* EXERCISE *
According to the article about visiting the Dordogne, in which mountains does the Dordogne River rise?

PETER and ANN FROST invite you to a picnic on the banks of the River Dordogne. If you are very lucky truffles might be on the menu.
There are plenty of really noble reasons to visit the Dordogne. To paddle a canoe down one of France’s mighty rivers; to marvel at the best prehistoric cave paintings in the world; to visit the honey stone chateaux that cling to the precipitous mountain sides.
There are castles, tiny beaches, caves, waterfalls, forts, vineyards, and prehistoric sites – so many worthy things to see and do.
That’s why I’m a bit embarrassed to admit Ann and I are here mainly in search of a small smelly wrinkled underground black fungus – the legendary Perigord Black Truffle…
Like so many British campers and caravanners we love the Dordogne although we aren’t really quite sure where it is – or rather where it stops. The French Government will tell you Dordogne department (Number 24) is in the Aquitaine region in the South West of France, the historic region of Perigord. That is true as far as it goes.
A river or canoeing guide, on the other hand, will tell you the Dordogne River rises in the mountains of the Auvergne in Central France and flows for nearly 300 miles to join the Gironde among Bordeaux vineyards with names like an up-market wine list, then on into the mighty Atlantic Ocean.
For us however our holiday Dordogne is a much vaguer place. It runs, roughly, from Perigueux and Brantôme in the north to Bergerac and Rocamadour in the south. The wonderful valleys of the Dordogne River itself and the Vezere River are where we aim for.
Let’s start in the lower Dordogne valley and the Vezere River, the area between Bergerac and Sarlat, and up the Vezere Valley to Le Bugue. This is classical canoeing country.
One of our favourite days out here is to rent a canoe and drift downstream. This is certainly the best way to see this fairy-tale countryside and awesome scenery. Medieval castles, Roman forts and old stone villages cling to the green hillsides as you bob along on the current.
The river is wide and slow moving, making it a relaxing float and a great way to see the surrounding area. The current is gentle enough that you don’t actually need to know much about canoeing. Here an open or Canadian canoe is the perfect activity for everyone young or old.
All you have to do is sit and maybe do a little steering with your paddle.

* SOURCE MATERIAL *
| formula | space group | case | theory | remark | substitution energy [eV] |
|---|---|---|---|---|---|
| Au1 C2 Cr4 Ge1 | P6̄m2, no. 187 | molybdenum incorporated on the chromium sublattice (Mo_Cr) (site 2 of 2), 1 in 16 | r2SCAN meta-GGA | doubtful: the cells may be in different spin or electronic states, so their differences needn't come from the stated change | -3.8 |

Computed values

Task: estimate the r2SCAN result for Ag₅Ga₂Zn₅ (C2/m, No. 12).
Answer: main component V_zz of the EFG tensor at Ga 1.17 ×10²¹ V/m², asymmetry parameter η of the Ga EFG tensor 0.89, magnitude of C_Q(Ga) 4.85 MHz and highest NQR transition frequency for Ga 2.73 MHz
Calculated properties

- Cu2SiSe3 (Cmc2_1, orthorhombic): HISS calculated minimum vertical band gap 2.323 eV, harmonic average of the effective mass of holes over crystal directions 0.636 m₀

* WRITTEN ANSWER *
The mountains of the Auvergne in Central France.